Earlier this month, Iran further expanded its nuclear enrichment program, taking another step away from the nuclear accord it had signed with world powers in July 2015. Since President Trump withdrew the U.S. from the accord, on May 2018, and re-imposed U.S. sanctions, Iran’s economy has lost nearly 10 percent of its output. Although the economy appears to have weathered the initial storm, time is not on Iran’s side and its leaders see the gradual resumption of enrichment as a way to end the current stalemate without caving to U.S. demands.
As usual in matters of foreign policy, Iran’s leadership is divided on how to weigh the costs and benefits of talking to Trump. Waiting out Trump’s first term in the hope of negotiating with a more predictable, less hostile U.S. administration after the U.S. elections in 2020 carries risks. Such an approach must be weighed against forgoing the opportunity to talk to Trump while he is still in his first term, when he may want a photo-up, if not a tangible foreign policy victory. Far less optimal would be for the Iranians to talk to him after he is emboldened by re-election.
These risks are contingent on how Iran’s economy fares in the next year and beyond, as pressure from sanctions mount. Current estimates of the damage done range from a cumulative loss of output of 5 to 15 percent. The IMF has forecast a whopping 9.5 percent decline in output for 2019 (calculated based on Iran’s fiscal year, which runs from March 21, 2018 to March 20, 2019), on top of the 4.9 percent decline in 2018 that Iran’s own data show. While Iranians claim that growth has turned positive as of last spring, and there is data that backs them, outside observers believe it is falling faster and predict the country may not be able to wait out Trump.
The intense debate inside Iran is more about economic development strategy and prospects for growth in the longer run.

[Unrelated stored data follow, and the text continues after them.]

1. L12 AuCu₃ in Pm-3m, point defect Mn(Au), 1 in 8: r²SCAN lattice parameter a 3.728 Å, mean dopant-site bond length (CN = 12) 2.603 Å, lattice volume change on a per-atom basis -0.667 %
2. monoclinic Zr₆TiC₇ in C2/m: r²SCAN lattice parameter a 5.716 Å, unit-cell edge length b 3.300 Å, lattice parameter c 18.90 Å
3. orthorhombic Ba₂Ag₄Bi₃Sb in C222: GGA-PBEsol lattice parameter a 6.924 Å, unit-cell edge length b 6.963 Å, lattice parameter c 11.54 Å
4. tetragonal Y₂PdAg in P4/mmm: r²SCAN lattice parameter a 3.547 Å, lattice parameter c 7.191 Å, theoretical density 7.198 g cm⁻³, average nearest-neighbor distance 3.059 Å, smallest interatomic separation 3.032 Å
DFT results

triclinic SbAsP2 (space group P1), two-dimensional (2D) nanosheet, 1 layer thick
functional: PBE+D3
remark: doubtful
conduction band minimum below the vacuum level: 3.37 eV

CeO2 (space group I41/amd), (100) surface, 6.4 Å film
functional: DFT (LDA)
conduction band minimum below the vacuum level: 3.66 eV
experiment: CeO2 (Fm-3m): electron affinity 4 eV (from conduction band minimum versus vacuum)

monoclinic Al6NbHf (space group C2/m)
functional: DFT (PBE)
lowest optical phonon frequency at Γ (imaginary shown as negative): 134.9 cm^-1

rhombohedral Bi2Se3 (space group R-3m), two-dimensional (2D) nanosheet, thickness of 3 layers
functional: hybrid DFT (HSE06)
theoretical band gap: 0.79 eV
experiment: Bi2Se3 (tetradymite-type layered, R-3m): optical gap 0.82 eV (few layers, film, 2 layers, optical absorption)

monoclinic W2TaSi6 (100) surface (space group C2/m), film 11.9 angstroms in thickness
functional: DFT (r2SCAN)
⟨dNN⟩: 2.562 Å
slab thickness between the outermost nuclei: 10.31 Å
smallest interatomic separation: 2.505 Å

rhombohedral ordered In0.5Al0.5Sb (11-20) surface (space group R3m), film 6.7 angstroms in thickness
functional: MS2
conduction band minimum below the vacuum level: 4.75 eV

SnSiO4 (space group I41md)
functional: MS2
remark: doubtful: it includes the strain energy of another functional's geometry
enthalpy of formation: -2.08 eV atom⁻¹

GaAlSiO5 (space group Pc)
functional: DFT (PBEsol)
remark: doubtful: it includes the strain energy of another functional's geometry
enthalpy of formation: -2.58 eV atom⁻¹

monoclinic ordered Ta1.5Nb0.5O5 (space group Pm)
functional: DFT (PBE)
enthalpy of mixing ΔH_mix from the Pbam end members Ta2O5 and Nb2O5: 0.748 meV atom⁻¹

monoclinic MoWS2Se2 (space group Pm), two-dimensional (2D) nanosheet, thickness of 3 layers
functional: HSE06@PBE
theoretical band gap: 1.52 eV
experiment: MoWS2Se2 (alloy, P63/mmc): optical gap 1.74 eV (nanostructure, UV-Vis absorbance)

orthorhombic ordered Hf0.75Ti0.25O2 (space group C222), neutral oxygen vacancy (site 1 of 3), supercell of 36 atoms
functional: WC
theoretical max. energy gap near EF: 2.544 eV
theoretical gap between the highest occupied and lowest unoccupied levels: 0.391 eV

Cu (space group Fm-3m), (001) surface, 16.3 Å film
functional: DFT (PBE)
vacuum work function: 4.52 eV
experiment: work function 4.6 eV (single crystal, (001) face)

Ti2HfCN2 (space group Imm2), Fe substituting for Ti (site 2 of 2), 1 in 10
functional: DFT (PBEsol)
substitutional energy: 4.07 eV

wurtzite GaAs
functional: PBE+D3(BJ)
remark: doubtful: it includes the strain energy of another functional's geometry
enthalpy of formation: -0.30 eV atom⁻¹
experiment: GaAs (F-43m): formation enthalpy -71 kJ/mol (298 K)

monoclinic NbYO4 (space group P21)
functional: DFT (PBEsol)
CBM effective mass: 1.49 m_0

SnSiGe2 (space group P3m1)
functional: DFT (LDA)
density of electronic states g(E) within roughly 0.2 eV on either side of the Fermi level: 0.092 states/eV per atom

On the one side are Iran’s hardliners, led by the Supreme Leader, Ayatollah Ali Khamenei, who believe that the economy can and should be restructured so that it can better withstand international isolation. They believe that the loss of oil revenues will help the “resistance economy” flourish, a type of economy that is high on the agenda of the Supreme Leader but not advocated by the neoliberal government of President Hassan Rouhani. Little is known about how such an economy would function, but its essential features revolve around less reliance on imports and redirecting trade from West to East. The resistance economy will roll back three decades of attempts to open the country and its economy to the outside world and limit the role for the state. Such features appeal to conservatives who disdain the “cultural invasion” that comes with globalization.
On the other side are moderate technocrats, many of neoliberal persuasion, who dominate Rouhani’s government. Neoliberal followers of Friedrich Hayek predominate the business press and guide economic thinking in Iran’s private sector. They warn daily of the dangers of returning to the first decade of the revolution during the war with Iraq, when the state took over the economy and isolated the country.

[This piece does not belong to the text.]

Compound & Case & Method & Remark & C 1s binding-energy shift from the defect-free crystal in the initial-state approximation (average of 2 atoms 2.3 Å from the defect center) [eV] & Defect-induced change in the 1s binding energy of one carbon atom 3.1 Å from the center of the defect (initial-state model, relative to the perfect crystal) [eV] & Defect-induced change in the 1s binding energy of one carbon atom 3.6 Å from the center of the defect (initial-state model, relative to the perfect crystal) [eV] & Initial-state C 1s ΔBE referenced to the defect-free host (1 atom, distance to defect center 3.9 Å, algebraic minimum over 2 nonequivalent sites at that distance) [eV] & C 1s BE shift vs. defect-free bulk in the initial-state approximation (single atom 3.9 Å from the defect centre, higher-valued of 2 environments at this distance) [eV] & Defect-induced change in the 1s binding energy of one carbon atom 4.3 Å from the center of the defect (initial-state model, relative to the perfect crystal) [eV] \\
\hline
4H-SiC & F_C–Va_C complex, 4H, q = -1, C site (4 × Si at 1.89 Å) & DFT (r2SCAN) & such values missed their lab check & -0.49 & -0.58 & -0.59 & -0.41 & -0.34 & -0.16 \\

Hardliners point to the stability of Iran’s currency and rising employment a year and half after sanctions hit to paint a promising future without full access to global markets. Having lost 70 percent of its value in 2018, the rial has regained one-third of the loss this year. Although there are restrictions on its trade, it is convertible enough to suggest that economic actors in Iran do not consider the economy to be a sinking ship.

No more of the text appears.